The extreme precipitation regimes have been changing as the climate system has warmed. Investigating the non-stationarity and better estimating the changes of the extreme precipitation are valuable for informing policy decisions. In this study, two precipitation indices are employed to describe the extreme events, including maximum 5-day precipitation amount (RX5day) and the number of very heavy precipitation days (R20). The generalized additive models for location, scale and shape (GAMLSS) is employed to characterize non-stationarities in extreme precipitation events and related climate indices in 13 stations in the Hanjiang River basin (HJRB). Three models including stationary model without change (M0), non-stationary models over time (M1) and non-stationarity models with large-scale climate indices (M2) as predictors, respectively, are considered to analyse occurrence rates of extreme precipitation.

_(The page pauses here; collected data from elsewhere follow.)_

Neural-network predictions for possibly hypothetical materials (not simulated directly)

Task: estimate the ML-r2SCAN result for Zr5Ti7O24 [P2].
Answer: predicted slope of E$_{g}$ versus the natural logarithm of volume -1.91 eV

Q: What does ML-r2SCAN give for triclinic ZrTcSO$_{6}$ [P-1, no. 2]?
A: The predicted slope of E$_{g}$ versus the natural logarithm of volume is -0.07 eV.

Q: What does ML-r2SCAN+U give for FeSi2O5 [C2/c]?
A: The predicted slope of E$_{g}$ versus the natural logarithm of volume is 0.97 eV.

Q: What does ML-r2SCAN give for orthorhombic KMg$_{2}$ReN$_{4}$ [Pmn2$_{1}$, no. 31]?
A: The predicted slope of E$_{g}$ versus the natural logarithm of volume is -1.87 eV.

Task: estimate the ML-r2SCAN result for monoclinic CsRbC$_{2}$O$_{4}$ [P2$_{1}$/c, no. 14].
Answer: predicted slope of E$_{g}$ versus the natural logarithm of volume 0.14 eV

Task: estimate the ML-r2SCAN+rVV10 result for monoclinic Zn$_{3}$TeSe$_{2}$ [Cc, no. 9].
Answer: predicted slope of E$_{g}$ versus the natural logarithm of volume -4.38 eV

Task: estimate the ML-r2SCAN result for trigonal NdAlTeO$_{6}$ [P-31c, no. 163] (remark: 4f levels left out).
Answer: predicted slope of E$_{g}$ versus the natural logarithm of volume -6.44 eV

Task: estimate the ML-r2SCAN result for NaCu2AsS4 [I-42m].
Answer: predicted slope of E$_{g}$ versus the natural logarithm of volume -1.83 eV

Task: estimate the ML-r2SCAN+rVV10 result for Co(IO4)2 [R-3].
Answer: predicted slope of E$_{g}$ versus the natural logarithm of volume 1.08 eV

Q: What does ML-r2SCAN give for K2CdZnF6 [P4/mmm]?
A: The predicted slope of E$_{g}$ versus the natural logarithm of volume is -0.62 eV.

Task: estimate the ML-r2SCAN result for tetragonal RbPb [I4$_{1}$/acd, no. 142].
Answer: predicted slope of E$_{g}$ versus the natural logarithm of volume 0.78 eV

Q: What does ML-r2SCAN give for Ca5Ti2N6 [C2/c]?
A: The predicted slope of E$_{g}$ versus the natural logarithm of volume is -1.92 eV.

Task: estimate the ML-r2SCAN+U result for monoclinic Y$_{6}$Zn$_{2}$Ni$_{6}$SbIO$_{19}$ [P2$_{1}$/c, no. 14].
Answer: predicted slope of E$_{g}$ versus the natural logarithm of volume -2.26 eV

Task: estimate the ML-r2SCAN result for Ga4SnSb2Te [I-42m].
Answer: predicted slope of E$_{g}$ versus the natural logarithm of volume -6.74 eV

Task: estimate the ML-r2SCAN result for triclinic C$_{24}$H$_{38}$N$_{2}$O$_{4}$ [P-1, no. 2].
Answer: predicted slope of E$_{g}$ versus the natural logarithm of volume 0.62 eV

Q: What does ML-r2SCAN+rVV10 give for orthorhombic BaLaPO [Pmc2$_{1}$, no. 26]?
A: The predicted slope of E$_{g}$ versus the natural logarithm of volume is 1.00 eV.

Task: estimate the ML-r2SCAN+rVV10 result for rhombohedral CsAcS$_{2}$ [R-3m, no. 166].
Answer: predicted slope of E$_{g}$ versus the natural logarithm of volume 1.87 eV

Task: estimate the ML-r2SCAN+rVV10 result for monoclinic Sr$_{4}$Ca$_{9}$Ag$_{2}$Bi$_{8}$ [C2/m, no. 12].
Answer: predicted slope of E$_{g}$ versus the natural logarithm of volume 0.61 eV

Q: What does ML-r2SCAN+rVV10 give for orthorhombic Sr$_{3}$Te$_{4}$ [Fdd2, no. 43]?
A: The predicted slope of E$_{g}$ versus the natural logarithm of volume is 2.04 eV.

Task: estimate the ML-r2SCAN result for monoclinic Ba$_{2}$Zr$_{5}$N$_{8}$ [Cm, no. 8].
Answer: predicted slope of E$_{g}$ versus the natural logarithm of volume 1.54 eV

Task: estimate the ML-r2SCAN result for cubic CaZn$_{3}$Sn$_{4}$O$_{12}$ [Im-3, no. 204].
Answer: predicted slope of E$_{g}$ versus the natural logarithm of volume -7.89 eV

Task: estimate the ML-r2SCAN result for CaAg2O4 [I41/a].
Answer: predicted slope of E$_{g}$ versus the natural logarithm of volume -1.31 eV

Task: estimate the ML-r2SCAN result for trigonal Ca$_{2}$V$_{2}$SiTeO$_{12}$ [P-3, no. 147].
Answer: predicted slope of E$_{g}$ versus the natural logarithm of volume -1.11 eV

Q: What does ML-r2SCAN+U give for hexagonal CoGeTiO$_{4}$ [P6$_{3}$/mmc, no. 194]?
A: The predicted slope of E$_{g}$ versus the natural logarithm of volume is 2.00 eV.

## ErPt$_3$–c-BN (001) interface
ML-r²SCAN results
energy per unit interface area: 3.90 J/m²

## C$_5$Ti$_2$W$_3$ (space group P3), (02$\bar{2}$1) surface
ML-GGA-PBEsol results
specific surface energy: 3.09 J/m²

## Ti15Cr6Ga6Sn3As2 (space group I4/mmm), (103) surface
ML-RPBE results
RPBE-calculated sulfur adsorption energy ΔE_S*: -3.15 eV

## Co$_{10}$Fe$_5$Ni$_4$Y (space group C2/m)
ML-r²SCAN results
predicted band gap: 0.00 eV

## CdTe$_{0.875}$S$_{0.125}$–Mg$_{0.4375}$Cd$_{0.5625}$Te heterointerface, strained to CdTe (001)
ML-HSE06 + SOC results
remark: this method failed a lab check
VBM of CdS$_{0.125}$Te$_{0.875}$ relative to Cd$_{0.5625}$Mg$_{0.4375}$Te: 0.25 eV

## BaC$_3$Si (space group P6$_3$/mmc), (0001) surface
ML-RPBE results
RPBE-calculated hydrogen adsorption energy ΔE_H*: 0.01 eV

## amorphous Al$_{32}$Mg$_{5.7}$Ti$_{2.8}$O$_{59.4}$
ML-r²SCAN results
remark: a learned potential made the glass
predicted E$_{gap}$ (incl. tail states): 3.29 eV

## CdN$_8$O$_2$Si$_6$Zn (space group Cc)
ML-r²SCAN results
modulus of elasticity in shear: 94 GPa

## AgCu$_5$Pt$_2$ (space group C2/m)
ML-r²SCAN results
formation energy from the elements: -0.08 eV/atom

## Ge$_{11}$N$_6$Sr$_{14}$ (space group Pmmn)
ML-r²SCAN results
formation energy from the elements: -0.79 eV/atom

## CuMg$_2$Se$_6$ (space group Fmmm)
ML-r²SCAN results
modulus of elasticity in shear: 24.9 GPa

## CuInN$_2$SZr (space group Cmcm)
ML-HSE results
predicted band gap: 1.32 eV

## AlGe6Pt (space group P3112), (10-11) surface
an ML model of the study of adsorption in HSE06+D4 (starting from r²SCAN's structures) results
adsorption energy E$_{ads}$ of H$_2$O calculated using HSE06 with the D4 dispersion correction: -0.89 eV

## Be$_{11}$S$_{12}$Zn$_2$ (space group C2)
ML-r²SCAN results
remark: without LO-TO splitting
ω$_{max}$(Γ): 670 cm⁻¹

## AgGa3Sb2Te2 (space group P-4m2)
ML-r²SCAN+rVV10 results
predicted band gap: 0.19 eV

## Be$_4$RuZn (space group F$\bar{4}$3m), (111) surface
ML-r²SCAN results
ΔE_CO* (r2SCAN): -2.13 eV

## BiO$_6$ScSrTi (space group Pc)
ML-r²SCAN results
modulus of elasticity in shear: 71 GPa

## Sr6HfTi2Bi3O18 (space group Fm-3m)
ML-HSE results
predicted band gap: 0.00 eV

## crystalline Ir on amorphous HfSiO4
ML-r²SCAN results
remark: a learned potential made the glass; this method failed a lab check
effective work function: 5.41 eV

## Ag$_{10}$Al$_8$Ir$_3$Mo$_3$Si$_9$ (space group Pmmm)
ML-r²SCAN results
formation energy from the elements: -0.26 eV/atom

## CaO$_{11}$PbSe$_2$SrTi (space group C2/c)
ML-r²SCAN+U results
orientation-averaged linear expansion coefficient α(300 K): 11.8 ×10⁻⁶ K⁻¹

## RbLuF4 (space group P21/m)
ML-r²SCAN results
remark: without LO-TO splitting
ω$_{max}$(Γ): 476 cm⁻¹

## GaTa$_2$Te$_2$ (space group P2$_1$/m)
ML-HSE results
predicted band gap: 0.00 eV

## Al$_2$Mo$_2$Pt$_9$W$_9$Zn$_2$ (space group P4/mmm)
ML-r²SCAN results
formation energy from the elements: -0.37 eV/atom

## ML MoSSe (S side down) in contact with PdTe$_2$
ML-r²SCAN+rVV10 with HSE06 band edges results
remark: this method failed a lab check
n-type Schottky barrier: 0.49 eV

## Ag$_5$MnSe$_5$ (space group C2/m)
ML-r²SCAN results
electrical resistivity at 300 K: 79 μΩ cm

## Sc5CdSb3 (space group P63/mcm), (10-10) surface
ML-r²SCAN results
workfunction: 4.01 eV

## C4H7ClN2Na2O4Se (space group Imma), N vacancy
ML-r²SCAN+rVV10 with HSE06 band edges results
remark: further charges may be stable
(0/-) thermodynamic transition level above the valence band edge: 2.40 eV

## CaLiO$_4$V (space group Cmcm), point defect Vac$_{O}$, in the growth environment that most promotes this defect
ML-r²SCAN with HSE06 band edges results
remark: further charges may be stable
defect formation energy E^f for a mid-gap Fermi level: 0.81 eV

## Co$_2$Sc$_2$Ti (space group Immm)
ML-r²SCAN results
Drude plasma frequency: 3.03 eV

## Fe$_2$GaMnSc$_2$Sn$_2$ (space group P1)
ML-r²SCAN results
formation energy from the elements: -0.29 eV/atom

## N2TeS2 (space group C2/m)
ML-r²SCAN+rVV10 results
conduction-band effective mass: 0.33 m_e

## InAs/GaAs1−xSbx (x = 0.75) heterojunction, (001) orientation, at the in-plane lattice constant of AlP
ML-HSE06+SOC results
remark: this method failed a lab check
band offset CBM(second layer) − CBM(first layer): 0.62 eV

## GaAs1−xSbx (x = 0.1875)/InxAl1−xP (x = 0.1875) heterojunction, (001) orientation, at the in-plane lattice constant of GaAs
ML-HSE06+SOC results
remark: this method failed a lab check
band offset CBM(second layer) − CBM(first layer): -0.14 eV

## InxGa1−xAs (x = 0.875)/In0.3125Al0.6875As0.5625Sb0.4375 heterojunction, (001) orientation, at the in-plane lattice constant of InP
ML-HSE06+SOC results
remark: this method failed a lab check
band offset CBM(second layer) − CBM(first layer): 1.13 eV

## Si0.84375Ge0.15625/Si0.1875Ge0.8125 on Si0.28125Ge0.71875(001)
ML-HSE06+SOC results
remark: this method failed a lab check
band offset CBM(second layer) − CBM(first layer): 0.62 eV

## Ge0.9375Sn0.0625/Si0.9375Ge0.0625 on Si0.25Ge0.75(110)
ML-HSE06+SOC results
remark: this method failed a lab check
band offset CBM(second layer) − CBM(first layer): -0.30 eV

## GaAs/AlAs1−xSbx (x = 0.25) heterojunction, (001) orientation, at the in-plane lattice constant of InP
ML-HSE06+SOC results
remark: this method failed a lab check
band offset CBM(second layer) − CBM(first layer): 0.46 eV

## Si/InxGa1−xAs (x = 0.25) heterojunction, (001) orientation, at the in-plane lattice constant of InP
ML-HSE06+SOC results
remark: this method failed a lab check
band offset CBM(second layer) − CBM(first layer): 0.25 eV

## GaSb/In0.8125Al0.125Ga0.0625As0.75Sb0.25 on GaSb(001)
ML-HSE06+SOC results
remark: this method failed a lab check
band offset CBM(second layer) − CBM(first layer): -0.68 eV

## In0.625Ga0.375As0.125P0.875/In0.125Ga0.875As on Si0.4375Ge0.5625(001)
ML-HSE06+SOC results
remark: this method failed a lab check
band offset CBM(second layer) − CBM(first layer): -0.10 eV

## InxAl1−xAs (x = 0.1875)/InxGa1−xP (x = 0.875) heterojunction, (001) orientation, at the in-plane lattice constant of Al0.1875Ga0.8125P
ML-HSE06+SOC results
remark: this method failed a lab check
band offset CBM(second layer) − CBM(first layer): 0.00 eV

## In0.5625Al0.4375As0.6875Sb0.3125/InxAl1−xAs (x = 0.5625) heterojunction, (001) orientation, at the in-plane lattice constant of GaSb
ML-HSE06+SOC results
remark: this method failed a lab check
band offset CBM(second layer) − CBM(first layer): -0.11 eV

## In0.375Al0.625As0.3125Sb0.6875/GaSb heterojunction, (110) orientation, at the in-plane lattice constant of InAs
ML-HSE06+SOC results
remark: this method failed a lab check
band offset CBM(second layer) − CBM(first layer): -0.19 eV

## Al0.875Ga0.125As/AlP on Al0.4375Ga0.5625As(110)
ML-HSE06+SOC results
remark: this method failed a lab check
band offset CBM(second layer) − CBM(first layer): -0.38 eV

## InxAl1−xAs (x = 0.625)/In0.5625Ga0.4375As0.5625P0.4375 heterojunction, (001) orientation, at the in-plane lattice constant of In0.25Al0.75As
ML-HSE06+SOC results
remark: this method failed a lab check
band offset CBM(second layer) − CBM(first layer): -0.14 eV

## InP0.375Sb0.625/In0.75Ga0.25Sb on In0.5625Al0.4375Sb(001)
ML-HSE06+SOC results
remark: this method failed a lab check
band offset CBM(second layer) − CBM(first layer): 0.18 eV

## In0.125Al0.1875Ga0.6875As/InxAl1−xAs (x = 0.4375) heterojunction, (001) orientation, at the in-plane lattice constant of InP
ML-HSE06+SOC results
remark: this method failed a lab check
band offset CBM(second layer) − CBM(first layer): 0.29 eV

## In0.3125Al0.3125Ga0.375P/In0.0625Ga0.9375As0.6875P0.3125 heterojunction, (001) orientation, at the in-plane lattice constant of GaAs0.3125P0.6875
ML-HSE06+SOC results
remark: this method failed a lab check
band offset CBM(second layer) − CBM(first layer): 0.13 eV

## GaAs/In0.4375Al0.125Ga0.4375As on Al0.6875Ga0.3125As(001)
ML-HSE06+SOC results
remark: this method failed a lab check
band offset CBM(second layer) − CBM(first layer): -0.21 eV

## CdS1−xSex (x = 0.5625)/In0.875Ga0.125As0.8125Sb0.1875 heterojunction, (001) orientation, at the in-plane lattice constant of GaSb
ML-HSE06+SOC results
remark: this method failed a lab check
band offset CBM(second layer) − CBM(first layer): -0.30 eV

## InxGa1−xP (x = 0.1875)/InxAl1−xAs (x = 0.0625) heterojunction, (001) orientation, at the in-plane lattice constant of Al0.8125Ga0.1875P
ML-HSE06+SOC results
remark: this method failed a lab check
band offset CBM(second layer) − CBM(first layer): -0.46 eV

## ZnO/AlxGa1−xN (x = 0.125) heterojunction, (0001) orientation, at the in-plane lattice constant of AlN
ML-HSE06+SOC results
remark: this method failed a lab check
band offset CBM(second layer) − CBM(first layer): 0.59 eV

## AlAs0.8125P0.1875/Zn0.75Mg0.25Se0.6875Te0.3125 on GaAs(001)
ML-HSE06+SOC results
remark: this method failed a lab check
band offset CBM(second layer) − CBM(first layer): 0.10 eV

## InxAl1−xN (x = 0.1875)/AlxGa1−xN (x = 0.125) heterojunction, (0001) orientation, at the in-plane lattice constant of GaN
ML-HSE06+SOC results
remark: this method failed a lab check
band offset CBM(second layer) − CBM(first layer): -0.18 eV

## Al0.75Ga0.25P0.8125Sb0.1875/AlxGa1−xAs (x = 0.1875) heterojunction, (001) orientation, at the in-plane lattice constant of GaAs
ML-HSE06+SOC results
remark: this method failed a lab check
band offset CBM(second layer) − CBM(first layer): 0.22 eV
Estimates from a network trained on simulations for real and hypothetical materials:

[ML-r2SCAN meta-GGA] interface between HfNb and a-SiO2 (remark: a learned potential made the glass): ideal work of separation with unrelaxed surfaces = 3.03 J m-2
[ML-r2SCAN meta-GGA] interface between Pt3V and a-HfSiO4 (remark: a learned potential made the glass): ideal work of separation with unrelaxed surfaces = 1.07 J m-2
[ML-r2SCAN meta-GGA] interface between CrPd and a-SiO2 (remark: a learned potential made the glass): ideal work of separation with unrelaxed surfaces = 0.68 J m-2
[ML-r2SCAN meta-GGA] interface between NiV and a-ZrO2 (remark: a learned potential made the glass): ideal work of separation with unrelaxed surfaces = 3.00 J m-2
[ML-r2SCAN meta-GGA] interface between largely disordered BaZr and a-HfO2, interfacial oxygen 2 nm⁻² (remark: a learned potential made the glass): ideal work of separation with unrelaxed surfaces = 3.11 J m-2
[ML-r2SCAN meta-GGA] AuIr on amorphous HfSiO4 with 2 O/nm² between them (remark: a learned potential made the glass): ideal work of separation with unrelaxed surfaces = 0.99 J m-2
[ML-r2SCAN meta-GGA] interface between HfSr and a-HfO2 (remark: a learned potential made the glass): ideal work of separation with unrelaxed surfaces = 2.66 J m-2
[ML-r2SCAN meta-GGA] interface between crystalline NbRu and a-HfO2 (remark: a learned potential made the glass): ideal work of separation with unrelaxed surfaces = 3.18 J m-2
[ML-r2SCAN meta-GGA] crystalline Hf3Al on amorphous ZrO2 (remark: a learned potential made the glass): ideal work of separation with unrelaxed surfaces = 4.38 J m-2
[ML-r2SCAN meta-GGA] largely disordered PtY on amorphous ZrO2 with 2 O/nm² between them (remark: a learned potential made the glass): ideal work of separation with unrelaxed surfaces = 4.24 J m-2
[ML-r2SCAN meta-GGA] interface between InSi3 and a-HfO2 (remark: a learned potential made the glass): ideal work of separation with unrelaxed surfaces = 1.45 J m-2
[ML-r2SCAN meta-GGA] crystalline Zr on amorphous HfSiO4 with 7 O/nm² between them (remark: a learned potential made the glass): ideal work of separation with unrelaxed surfaces = 1.93 J m-2
[ML-r2SCAN meta-GGA] interface between Lu and a-HfSiO4, interfacial oxygen 4.5 nm⁻² (remark: a learned potential made the glass): ideal work of separation with unrelaxed surfaces = 3.44 J m-2
[ML-r2SCAN meta-GGA] interface between crystalline Ti3AlN4 and a-HfO2, interfacial oxygen 4.5 nm⁻² (remark: a learned potential made the glass): ideal work of separation with unrelaxed surfaces = 5.17 J m-2
[ML-r2SCAN meta-GGA] interface between ZnSi and a-SiO2 (remark: a learned potential made the glass): ideal work of separation with unrelaxed surfaces = 0.47 J m-2
[ML-r2SCAN meta-GGA] interface between Sc and a-SiO2 (remark: a learned potential made the glass): ideal work of separation with unrelaxed surfaces = 4.06 J m-2
[ML-r2SCAN meta-GGA] Re3Bi on amorphous ZrO2 with 7 O/nm² between them (remark: a learned potential made the glass): ideal work of separation with unrelaxed surfaces = 1.73 J m-2
[ML-r2SCAN meta-GGA] interface between BaTl and a-HfO2 (remark: a learned potential made the glass): ideal work of separation with unrelaxed surfaces = 2.03 J m-2
[ML-r2SCAN meta-GGA] interface between LuIr and a-HfO2 (remark: a learned potential made the glass): ideal work of separation with unrelaxed surfaces = 3.52 J m-2
[ML-r2SCAN meta-GGA] interface between largely disordered BeHf and a-Al2O3, interfacial oxygen 2 nm⁻² (remark: a learned potential made the glass): ideal work of separation with unrelaxed surfaces = 3.71 J m-2
[ML-r2SCAN meta-GGA] interface between Mo3La and a-HfO2, interfacial oxygen 7 nm⁻² (remark: a learned potential made the glass): ideal work of separation with unrelaxed surfaces = 3.11 J m-2
[ML-r2SCAN meta-GGA] interface between LaTa and a-SiO2 (remark: a learned potential made the glass): ideal work of separation with unrelaxed surfaces = 2.35 J m-2
[ML-r2SCAN meta-GGA] interface between crystalline Tl3BeN4 and a-HfO2 (remark: a learned potential made the glass): ideal work of separation with unrelaxed surfaces = 1.56 J m-2
[ML-r2SCAN meta-GGA] interface between largely disordered RuY and a-Al2O3 (remark: a learned potential made the glass): ideal work of separation with unrelaxed surfaces = 4.02 J m-2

# Surrogate-model predictions

Ba3Sm2O6 (P42/ncm) by ML-r2SCANh (remark: without LO-TO splitting) => highest optical phonon frequency at Γ 648 cm-1
AsP (Pnma) by ML-r2SCAN+rVV10 (remark: without LO-TO splitting) => highest optical phonon frequency at Γ 410 cm-1
CuIr2O5 (Pc) by ML-DFT-r2SCAN (remark: without LO-TO splitting) => highest optical phonon frequency at Γ 698 cm-1
K$_3$BO$_3$ (P4/nmm, no. 129) by ML-r2SCAN+rVV10 (remark: without LO-TO splitting) => highest optical phonon frequency at Γ 1282 cm-1
BaAu2O2 (I41/amd) by ML-DFT-r2SCAN (remark: without LO-TO splitting) => highest optical phonon frequency at Γ 553 cm-1
Cr$_2$Si$_3$O$_{12}$ (Pbcn, no. 60) by ML-r2SCAN+U (remark: without LO-TO splitting) => highest optical phonon frequency at Γ 1198 cm-1
Ca$_2$Ag$_2$SiO$_5$ (P-1, no. 2) by ML-DFT-r2SCAN (remark: without LO-TO splitting) => highest optical phonon frequency at Γ 921 cm-1
Mn$_2$ZrS$_6$ (C2/m, no. 12) by ML-r2SCAN+rVV10 (remark: without LO-TO splitting) => highest optical phonon frequency at Γ 371 cm-1
ZnSeO$_4$ (zinc selenate) (Pnma, no. 62) by ML-DFT-r2SCAN (remark: without LO-TO splitting) => highest optical phonon frequency at Γ 941 cm-1
KY(SeO3)2 (Pnma) by ML-DFT-r2SCAN (remark: without LO-TO splitting) => highest optical phonon frequency at Γ 890 cm-1
Ba$_4$O$_3$S (I-42m, no. 121) by ML-DFT-r2SCAN (remark: without LO-TO splitting) => highest optical phonon frequency at Γ 336 cm-1
Nb3V8P4Ir9O36 (R-3m) by ML-DFT-r2SCAN (remark: without LO-TO splitting) => highest optical phonon frequency at Γ 940 cm-1
Sn$_3$O$_4$ (tritin tetroxide) (P4$_2$/mbc, no. 135) by ML-DFT-r2SCAN (remark: without LO-TO splitting) => highest optical phonon frequency at Γ 619 cm-1
Sr$_2$Cu$_3$O$_4$Br$_2$ (I4/mmm, no. 139) by ML-DFT-r2SCAN (remark: without LO-TO splitting) => highest optical phonon frequency at Γ 585 cm-1
LiCrGe$_2$O$_6$ (P2$_1$/c, no. 14) by ML-r2SCAN+U (remark: without LO-TO splitting) => highest optical phonon frequency at Γ 890 cm-1
NiSb$_2$O$_4$ (P2$_1$/c, no. 14) by ML-r2SCAN+U (remark: without LO-TO splitting) => highest optical phonon frequency at Γ 733 cm-1
Sr$_{29}$La$_2$O$_{32}$ (C2/m, no. 12) by ML-DFT-r2SCAN (remark: without LO-TO splitting) => highest optical phonon frequency at Γ 467 cm-1
PrPO$_4$ (praseodymium phosphate) (P2$_1$/c, no. 14) by ML-DFT-r2SCAN (remark: without LO-TO splitting) => highest optical phonon frequency at Γ 1122 cm-1
Sm2CoCrO6 (R-3) by ML-r2SCAN+U (remark: without LO-TO splitting) => highest optical phonon frequency at Γ 698 cm-1
KUCl$_4$ (C2/c, no. 15) by ML-r2SCAN+U (remark: without LO-TO splitting) => highest optical phonon frequency at Γ 245 cm-1
Hf$_3$CoGe$_3$ (C2/m, no. 12) by ML-DFT-r2SCAN (remark: without LO-TO splitting) => highest optical phonon frequency at Γ 291 cm-1
Ba$_2$YFeO$_5$ (Imm2, no. 44) by ML-PBEsol+U (remark: without LO-TO splitting) => highest optical phonon frequency at Γ 692 cm-1
CuSbS$_2$ (copper antimony disulfide) (Cc, no. 9) by ML-DFT-r2SCAN (remark: without LO-TO splitting) => highest optical phonon frequency at Γ 341 cm-1
Mn$_3$Si$_3$O$_{10}$ (C2/c, no. 15) by ML-DFT-r2SCAN (remark: without LO-TO splitting) => highest optical phonon frequency at Γ 1111 cm-1
Sn$_2$S (Cmcm, no. 63) by ML-r2SCAN+rVV10 (remark: without LO-TO splitting) => highest optical phonon frequency at Γ 252 cm-1
Mg$_6$PdO$_8$ (Fm-3m, no. 225) by ML-DFT-r2SCAN (remark: without LO-TO splitting) => highest optical phonon frequency at Γ 601 cm-1
Ca$_3$MnO$_4$ (C2/m, no. 12) by ML-B3LYP (remark: without LO-TO splitting) => highest optical phonon frequency at Γ 494 cm-1
CeNiF$_6$ (Fm-3m, no. 225) by ML-r2SCAN+U (remark: without LO-TO splitting) => highest optical phonon frequency at Γ 558 cm-1
ThTi$_2$O$_6$ (thorium titanate) (P-31m, no. 162) by ML-DFT-r2SCAN (remark: without LO-TO splitting) => highest optical phonon frequency at Γ 708 cm-1
SrYO$_2$F (P4/nmm, no. 129) by ML-DFT-r2SCAN (remark: without LO-TO splitting) => highest optical phonon frequency at Γ 609 cm-1
RbYS$_2$ (P2$_1$2$_1$2$_1$, no. 19) by ML-r2SCAN+rVV10 (remark: without LO-TO splitting) => highest optical phonon frequency at Γ 305 cm-1
BeInBO$_4$ (I-4, no. 82) by ML-DFT-r2SCAN (remark: without LO-TO splitting) => highest optical phonon frequency at Γ 978 cm-1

The optimal model and the significant predictors were selected by the Akaike information criterion (AIC). To investigate the main predictors at regional scale, the homogeneous subregions for precipitation extremes are identified by clustering analysis. Results indicate that: (a) the non-stationarities of RX5day series and R20 series at all stations are identified in the HJRB; (b) extreme precipitation behaviour is significantly influenced by climate indices and non-stationary model 2 to describe the changes of extreme precipitation is better than non-stationary model 1, indicating the impact of large-scale climate forcing on the changes of extreme precipitation regimes; (c) the HJRB can be categorized into three homogenous regions. The optimal distributions and the main predictors of extreme precipitation events in most stations of each subregion are basically the same; (d) the dominated climate indices influencing the extreme precipitation events are different in different regions and have regional patterns. The results highlight the modelling of extreme precipitation events under non-stationarity conditions and provide information for developing strategies of mitigation and adaptation to climate change impacts on extreme precipitation.